**Aim of the exercise**
Exactly the lines from the top of the records below through the one containing "One run is the wall time to compute the 6-atom" must be set down, with no line added or dropped.

Stored data entries
Crystal record: BaRuSb (P4/nmm)

BaRuSb was modelled from BaRuP (P4/nmm; itself a constructed crystal) by replacing P by Sb.

r2SCAN: meta-GGA DFT (our DFT code), gave the structure
PBEsol: plane-wave DFT (our DFT code), relaxed for itself
MACE-MPA-0: machine-learned potential, relaxed for itself
r2SCAN+D3(BJ): meta-GGA DFT (our DFT code), relaxed for itself

Computing times, on virtual CPUs of a shared AMD EPYC server
Method | k-points | One run
r2SCAN (our DFT code) | 9×9×4 | 56 s on 1 CPU
r2SCAN (VASP) | 9×9×4 | not given
PBEsol (our DFT code) | 9×9×4 | 37 s on 1 CPU
r2SCAN+D3(BJ) (our DFT code) | 9×9×4 | 36 s on 1 CPU
mBEEF (VASP) | 9×9×4 | not given
MACE-MPA-0 | n/a | under 1 s on 1 CPU
PBEsol+DMFT (w2dynamics) | 8×8×4 | not given
One run is the wall time to compute the 6-atom cell from scratch, at fixed geometry with those k-points, plus any analysis of its bands, orbitals and charges, which differs between methods. DMFT's k-points and times are for primitive cells, which can have fewer atoms, and one run covers its bands and all the iterations of its loop.

The cell's proportions changed by 36% as it relaxed. The density of states is a broadened average over interpolated bands, and can be 20% or more from the value at the Fermi level itself.

The crystal is tetragonal (P4/nmm). Its primitive cell in JSON:
{"lattice_angstrom": [[4.5611, 0.0, 0.0], [0.0, 4.5611, 0.0], [0.0, 0.0, 8.2494]], "species": ["Sb", "Sb", "Ru", "Ru", "Ba", "Ba"], "fractional": [[0.5, 0.0, 0.8378], [0.0, 0.5, 0.1622], [0.0, 0.0, 0.0], [0.5, 0.5, 0.0], [0.5, 0.0, 0.3109], [0.0, 0.5, 0.6891]]}

Property | r2SCAN | PBEsol | MACE-MPA-0 | r2SCAN+D3(BJ)
Formation energy (eV/atom) | −0.562 | −0.479 | −0.468 | −0.557
Volume per atom (Å³) | 28.60 | 27.06 | 28.51 | 27.39
Bulk modulus (GPa) | n/a | 39 | 33 | n/a
Density of states at E_F (states/eV per atom) | 0.74 | 0.79 | n/a | 0.77
Shear modulus (GPa) | n/a | 25 | 24 | n/a
Debye temperature from elasticity (K) | n/a | 202 | 201 | n/a
Highest phonon at Γ (cm⁻¹) | 211 | 218 | 195 | n/a

It has no band gap in r2SCAN. The hybrid HSE06 in our DFT code has no result, as it relaxes the crystal to another structure. Dynamical mean-field theory (PBEsol+DMFT in w2dynamics; U = 4.7 eV and J = 0.62 eV on Ru d; a static U of 2 eV on Sb p) describes the paramagnet at 600 K. Such results depend on U and J, and some true Mott insulators stay metals. The paramagnet is a Fermi liquid. It has a mass enhancement of 1.1 and no large unscreened d moment.

At 0 K, r2SCAN finds no imaginary vibration at the zone centre.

ZrNiRh2 (Pmmm)

This crystal was derived from ScMnRh2 (P4/mmm) by replacing Sc by Ti, then replacing Ti by Zr, then replacing Mn by Ni.

How was it computed?
r2SCAN: meta-GGA DFT (VASP), gave the structure
PBEsol: plane-wave DFT (VASP), relaxed for itself
PET-OMat-S: machine-learned potential, relaxed for itself

Computing times, on virtual CPUs of a shared AMD EPYC server
Method | k-points | One run
r2SCAN (VASP) | 11×9×5 | not given
PBEsol (VASP) | 11×9×5 | not given
HLE17 (VASP) | 11×9×5 | not given
revTPSS (VASP) | 11×9×5 | not given
PET-OMat-S | n/a | under 1 s on 1 CPU
PBEsol+DMFT (w2dynamics) | 12×10×10 | 18 min on 8 CPUs
One run is the wall time to compute the 8-atom cell from scratch, at fixed geometry with those k-points, plus any analysis of its bands, orbitals and charges, which differs between methods. DMFT's k-points and times are for primitive cells, which can have fewer atoms, and one run covers its bands and all the iterations of its loop.

To within 0.02 Å, the relaxed crystal has the higher symmetry P4/mmm. In a test of crystals so near a higher symmetry, about one in twenty had stopped over 1 meV per atom short of its minimum. The properties listed below are for a state with no moment on Ni. The density of states is a broadened average over interpolated bands, and can be 20% or more from the value at the Fermi level itself.

What does the calculation predict?
Formation energy (eV/atom): r2SCAN gives −0.647, PBEsol gives −0.622, PET-OMat-S gives −0.621
Volume per atom (Å³): r2SCAN gives 14.49, PBEsol gives 14.20, PET-OMat-S gives 14.74
Bulk modulus (GPa): PET-OMat-S gives 193
Density of states within 0.4 eV of E_F (states/eV per atom): r2SCAN gives 0.92, PBEsol gives 0.97

It has no band gap in r2SCAN, and the states at the Fermi level are mainly Rh d and Ni d. Dynamical mean-field theory (PBEsol+DMFT in w2dynamics; U = 8.5 eV and J = 0.93 eV on Ni d; U = 4.5 eV and J = 0.67 eV on Rh d) describes the paramagnet at 600 K. Such results depend on U and J. The paramagnet is a Fermi liquid. It has a mass enhancement of 1.4 and no large unscreened d moment.

What is known of its stability?
At 0 K, PET-OMat-S finds no imaginary vibration in a supercell of 32 atoms.

Where are the atoms?
The crystal is orthorhombic (Pmmm). Its 8-atom cell in JSON:
{"lattice_angstrom": [[0.0, 0.0, 3.7613], [3.9328, 0.0, 0.0], [0.0, 7.8344, 0.0]], "species": ["Zr", "Zr", "Ni", "Ni", "Rh", "Rh", "Rh", "Rh"], "fractional": [[0.0, 0.0, 0.0], [0.0, 0.0, 0.5], [0.0, 0.5, 0.25], [0.0, 0.5, 0.75], [0.5, 0.0, 0.25], [0.5, 0.5, 0.0], [0.5, 0.0, 0.75], [0.5, 0.5, 0.5]]}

Trigonal Cd2BiAsTe6 from first principles

Cd2BiAsTe6 was modelled from Cd2SbPTe6 (Cm; itself made from ZnPS3 by substitution) by replacing Sb by Bi, then replacing P by As.

We optimised the atoms and lattice with plane-wave PBE in Quantum ESPRESSO, keeping the symmetry. For comparison we relaxed it with the machine-learned potential MACE-MPA-0.

Computing times, on virtual CPUs of a shared server
Method | k-points | One run
PBE (Quantum ESPRESSO) | 5×5×5 | 2.3 min on 4 CPUs
MACE-MPA-0 | n/a | under 1 s on 1 CPU
One run is the wall time to compute the 10-atom cell from scratch, at fixed geometry with those k-points, plus any analysis of its bands, orbitals and charges, which differs between methods.

A machine-learned potential finds that this structure, once disturbed, distorts and gains at least 53 meV per atom. The density of states is a broadened average over interpolated bands, and can be 20% or more from the value at the Fermi level itself.

Method | Formation energy (eV/atom) | Volume per atom (Å³) | Bulk modulus (GPa) | Density of states at E_F (states/eV per atom)
PBE | −0.064 | 32.56 | n/a | 0.58
MACE-MPA-0 | −0.107 | 32.81 | 24 | n/a

It has no band gap in PBE, and the states at the Fermi level are mainly Te p.

At 0 K, MACE-MPA-0 finds a vibration that is very soft or unstable.

The crystal is trigonal (P31m). Its primitive cell in JSON:
{"lattice_angstrom": [[3.5357, -6.2176, 0.6204], [3.5357, 6.2176, 0.6204], [-1.2607, 0.0, 7.1845]], "species": ["As", "Cd", "Cd", "Bi", "Te", "Te", "Te", "Te", "Te", "Te"], "fractional": [[0.0, 0.0, 0.0891], [0.6667, 0.3333, 0.0615], [0.3333, 0.6667, 0.0615], [0.0, 0.0, 0.6256], [0.5926, 0.0, 0.7667], [0.0, 0.312, 0.2874], [0.688, 0.688, 0.2874], [0.4074, 0.4074, 0.7667], [0.312, 0.0, 0.2874], [0.0, 0.5926, 0.7667]]}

**Solved exercise**
Crystal record: BaRuSb (P4/nmm)

BaRuSb was modelled from BaRuP (P4/nmm; itself a constructed crystal) by replacing P by Sb.

r2SCAN: meta-GGA DFT (our DFT code), gave the structure
PBEsol: plane-wave DFT (our DFT code), relaxed for itself
MACE-MPA-0: machine-learned potential, relaxed for itself
r2SCAN+D3(BJ): meta-GGA DFT (our DFT code), relaxed for itself

Computing times, on virtual CPUs of a shared AMD EPYC server
Method | k-points | One run
r2SCAN (our DFT code) | 9×9×4 | 56 s on 1 CPU
r2SCAN (VASP) | 9×9×4 | not given
PBEsol (our DFT code) | 9×9×4 | 37 s on 1 CPU
r2SCAN+D3(BJ) (our DFT code) | 9×9×4 | 36 s on 1 CPU
mBEEF (VASP) | 9×9×4 | not given
MACE-MPA-0 | n/a | under 1 s on 1 CPU
PBEsol+DMFT (w2dynamics) | 8×8×4 | not given
One run is the wall time to compute the 6-atom cell from scratch, at fixed geometry with those k-points, plus any analysis of its bands, orbitals and charges, which differs between methods. DMFT's k-points and times are for primitive cells, which can have fewer atoms, and one run covers its bands and all the iterations of its loop.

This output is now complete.